#### WHAT YOU ARE ASKED TO DO
Please repeat the lines below, exactly and only, from the one that holds "With r²SCAN, we" through the one that holds "Calculations on trigonal".

#### SOURCE MATERIAL
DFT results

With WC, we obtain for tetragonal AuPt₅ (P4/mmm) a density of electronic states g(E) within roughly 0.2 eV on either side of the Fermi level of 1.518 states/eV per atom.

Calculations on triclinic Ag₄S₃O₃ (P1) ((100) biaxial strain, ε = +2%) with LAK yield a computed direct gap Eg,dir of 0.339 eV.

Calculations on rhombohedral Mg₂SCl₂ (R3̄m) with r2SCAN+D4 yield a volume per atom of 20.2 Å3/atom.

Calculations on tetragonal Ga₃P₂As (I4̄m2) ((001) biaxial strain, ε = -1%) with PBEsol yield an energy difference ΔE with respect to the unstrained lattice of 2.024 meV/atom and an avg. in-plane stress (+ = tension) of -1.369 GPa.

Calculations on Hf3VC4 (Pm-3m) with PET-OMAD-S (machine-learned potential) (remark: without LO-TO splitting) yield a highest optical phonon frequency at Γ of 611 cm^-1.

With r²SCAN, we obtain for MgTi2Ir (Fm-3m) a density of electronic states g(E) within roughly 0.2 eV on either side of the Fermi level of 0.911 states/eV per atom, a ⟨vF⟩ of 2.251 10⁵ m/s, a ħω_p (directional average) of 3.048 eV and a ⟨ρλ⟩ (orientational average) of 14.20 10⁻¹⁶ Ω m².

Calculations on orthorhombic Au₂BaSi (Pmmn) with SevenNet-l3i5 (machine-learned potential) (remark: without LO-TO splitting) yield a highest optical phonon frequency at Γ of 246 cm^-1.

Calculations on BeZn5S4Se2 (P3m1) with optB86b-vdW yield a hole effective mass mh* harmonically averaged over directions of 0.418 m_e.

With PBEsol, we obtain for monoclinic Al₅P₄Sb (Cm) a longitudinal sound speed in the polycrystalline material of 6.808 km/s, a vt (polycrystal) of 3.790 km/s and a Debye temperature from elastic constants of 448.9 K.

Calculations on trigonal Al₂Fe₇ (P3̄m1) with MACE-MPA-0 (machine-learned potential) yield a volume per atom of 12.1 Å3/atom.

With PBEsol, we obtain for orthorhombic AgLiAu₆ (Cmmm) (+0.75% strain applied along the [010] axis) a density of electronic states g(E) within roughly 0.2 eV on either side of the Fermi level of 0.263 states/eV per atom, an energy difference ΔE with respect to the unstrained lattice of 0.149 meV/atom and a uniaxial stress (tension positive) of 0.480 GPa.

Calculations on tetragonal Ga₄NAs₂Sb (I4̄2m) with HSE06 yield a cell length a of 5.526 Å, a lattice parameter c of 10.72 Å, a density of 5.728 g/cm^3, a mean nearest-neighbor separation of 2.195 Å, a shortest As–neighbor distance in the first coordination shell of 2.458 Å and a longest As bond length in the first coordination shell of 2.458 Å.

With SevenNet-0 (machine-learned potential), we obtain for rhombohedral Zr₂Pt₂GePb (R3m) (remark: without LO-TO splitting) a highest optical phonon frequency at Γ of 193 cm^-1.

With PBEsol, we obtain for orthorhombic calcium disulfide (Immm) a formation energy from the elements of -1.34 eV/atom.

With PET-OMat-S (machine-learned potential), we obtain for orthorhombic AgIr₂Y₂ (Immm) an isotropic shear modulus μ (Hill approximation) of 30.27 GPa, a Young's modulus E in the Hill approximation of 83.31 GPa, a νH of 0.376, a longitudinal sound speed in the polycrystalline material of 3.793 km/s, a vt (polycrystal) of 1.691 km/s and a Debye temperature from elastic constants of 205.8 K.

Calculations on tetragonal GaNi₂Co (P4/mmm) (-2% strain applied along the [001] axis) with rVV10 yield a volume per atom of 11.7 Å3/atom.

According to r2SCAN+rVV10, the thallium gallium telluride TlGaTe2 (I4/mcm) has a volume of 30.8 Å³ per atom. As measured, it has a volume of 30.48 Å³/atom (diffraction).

#### RESPONSE TO THE EXERCISE
With r²SCAN, we obtain for MgTi2Ir (Fm-3m) a density of electronic states g(E) within roughly 0.2 eV on either side of the Fermi level of 0.911 states/eV per atom, a ⟨vF⟩ of 2.251 10⁵ m/s, a ħω_p (directional average) of 3.048 eV and a ⟨ρλ⟩ (orientational average) of 14.20 10⁻¹⁶ Ω m².

Calculations on orthorhombic Au₂BaSi (Pmmn) with SevenNet-l3i5 (machine-learned potential) (remark: without LO-TO splitting) yield a highest optical phonon frequency at Γ of 246 cm^-1.

Calculations on BeZn5S4Se2 (P3m1) with optB86b-vdW yield a hole effective mass mh* harmonically averaged over directions of 0.418 m_e.

With PBEsol, we obtain for monoclinic Al₅P₄Sb (Cm) a longitudinal sound speed in the polycrystalline material of 6.808 km/s, a vt (polycrystal) of 3.790 km/s and a Debye temperature from elastic constants of 448.9 K.

Calculations on trigonal Al₂Fe₇ (P3̄m1) with MACE-MPA-0 (machine-learned potential) yield a volume per atom of 12.1 Å3/atom.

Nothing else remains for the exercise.